BELLINGHAM - Gusting winds couldn't stop paddlers from hitting Lake Padden in the spirit of giving back.
On Saturday, Oct. 13, roughly 40 paddlers and an assortment of family and friends gathered for the 5th Annual Paddle for Food event, created to raise food and money for the Bellingham Food Bank. Peter Marcus started the event in 2008 to find a way to give back.
"We totally threw it out one day, and were like, 'Hey, let's do this,' and all of the sudden we had 20 to 25 people to do it," Marcus said. "It gives everybody an opportunity to come down and write a check to the food bank or donate food."
Although everything at the event is done in the spirit of giving, the relay race itself is still important.
Because of the blowing winds and rain, Marcus decided to make the race shorter than in years past, having teams complete seven laps instead of the usual 10 on the designated course at Lake Padden. Marcus structures the race so relay teams consist of a wide range of skill levels to even the playing field.
Duncan Howat, the general manager of the Mount Baker Ski Area, was happy to win the event with his chosen team, and added that the nature of the event is what makes it exciting.

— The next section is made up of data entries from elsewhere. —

ML estimates for possibly hypothetical materials (not first-principles results).

compound  functional  remark  Young's modulus [GPa]
melt-quenched amorphous GeAsSe (atomic ratio Ge:As:Se = 5:60:35)  ML-r²SCAN+rVV10  a learned potential made the glass  19.4
a-ZrCuB (atomic ratio Zr:Cu:B = 70:17:13)  ML-DFT (r2SCAN)  a learned potential made the glass; the modulus is about 15% above a fully relaxed glass's  79
melt-quenched amorphous GaSnInSe (atomic ratio Ga:Sn:In:Se = 29:13:9:49)  ML-r²SCAN+rVV10  a learned potential made the glass  38.8
a-FeLaB (atomic ratio Fe:La:B = 77:9:14)  ML-DFT (r2SCAN)  a learned potential made the glass; the modulus is about 15% above a fully relaxed glass's  110
melt-quenched amorphous Si26.6Y4.4Ge3.1O65.9  ML-r²SCAN+rVV10  a learned potential made the glass  66
amorphous Al55Mg45 oxynitride with 47% N  ML-r²SCAN+rVV10  a learned potential made the glass  160
melt-quenched amorphous W21.7Hf4.4O73.9  ML-r²SCAN+rVV10  a learned potential made the glass  42.4
melt-quenched amorphous SiC2.818N0.727 (2.835 g/cc)  ML-r²SCAN+rVV10  a learned potential made the glass  302
a-Mo48Al27Fe16W9  ML-DFT (r2SCAN)  a learned potential made the glass; the modulus is about 15% above a fully relaxed glass's  162
melt-quenched amorphous Al23.3Ta9.1La4O63.6  ML-r²SCAN+rVV10  a learned potential made the glass  122
melt-quenched amorphous Si14.3Ti14.3Zr4.7O66.7  ML-r²SCAN+rVV10  a learned potential made the glass  83
melt-quenched amorphous ZrAsN (atomic ratio Zr:As:N = 55:16:29)  ML-DFT (r2SCAN)  a learned potential made the glass; the modulus is about 15% above a fully relaxed glass's  145
melt-quenched amorphous TiAsTe (atomic ratio Ti:As:Te = 19:48:33)  ML-r²SCAN+rVV10  a learned potential made the glass  30.6
melt-quenched amorphous WBN (atomic ratio W:B:N = 34:41:25)  ML-DFT (r2SCAN)  a learned potential made the glass; the modulus is about 15% above a fully relaxed glass's  244
melt-quenched amorphous Zn22.1Sn13.7Ga5.8O58.3  ML-r²SCAN+rVV10  a learned potential made the glass  112
melt-quenched amorphous Hf16.2Al13.5Mg8.9O61.5  ML-r²SCAN+rVV10  a learned potential made the glass  146
a-Nb4Sb  ML-r²SCAN+rVV10  a learned potential made the glass  118
amorphous In45Hf33Zr22 oxide  ML-r²SCAN+rVV10  a learned potential made the glass  124
amorphous Sn48In39Ga13 oxide  ML-r²SCAN+rVV10  a learned potential made the glass  120
melt-quenched amorphous In16.1Zn15.7Sn9.5O58.8  ML-r²SCAN+rVV10  a learned potential made the glass  109
melt-quenched amorphous Hf24.6Si13.8O30.8N30.8  ML-r²SCAN+rVV10  a learned potential made the glass  156
amorphous Ba68La32 oxide  ML-r²SCAN+rVV10  a learned potential made the glass  43.2
amorphous Te62Ni28Ta10 oxide  ML-r²SCAN+rVV10  a learned potential made the glass  55
melt-quenched amorphous SiN:H (68 at.% Si, 12 at.% N and 20 at.% H, 2.417 g/cc)  ML-r²SCAN+rVV10  a learned potential made the glass  116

"The race itself is fun because you never know who is going to be on your team," Howat said.
And there is a bit of gamesmanship during the race, too. DJ Jacobson, after his leg of the relay, jokingly positioned himself between one racer and another so they had to run around him to pass the water bottle masquerading as a baton.
"We encourage smack talk," Jacobson said.

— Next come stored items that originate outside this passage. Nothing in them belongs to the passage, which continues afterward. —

Neural-network predictions for known or invented materials

With ML-DFT (r2SCAN), we obtain for V deposited on ZnO(0001) an interfacial energy per unit area (γ_int) of -2.82 J/m2.
With ML-DFT (r2SCAN), we obtain for Ta16Nb3V6Fe8 (P-1) an estimated Eg of 0.00 eV.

## Ca2HfZn9O13 [Pca21]
ML-r²SCAN results
n_max − n_min: 0.016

And despite the conditions and a lower turnout than in past years, Marcus said those who did donated a total of nearly $3,000, and between 400 and 500 pounds of non-perishable food.
But for those few diehards committed to ski-surfing and paddling, the gusty winds made for an exciting ride.
"To be out here on a day like today - cold, rainy and windy - you got to be a bit messed up in the head," Jacobson said. "Weather like this is what we live for."
Jacobson is a competitive ski surfer, and revels in days when the winds reach upwards of 25 mph.
But the sentiment from all those in attendance was excitement to provide for their community.
"It's a little reminder that people are hungry out there," Jeff Hegedus said.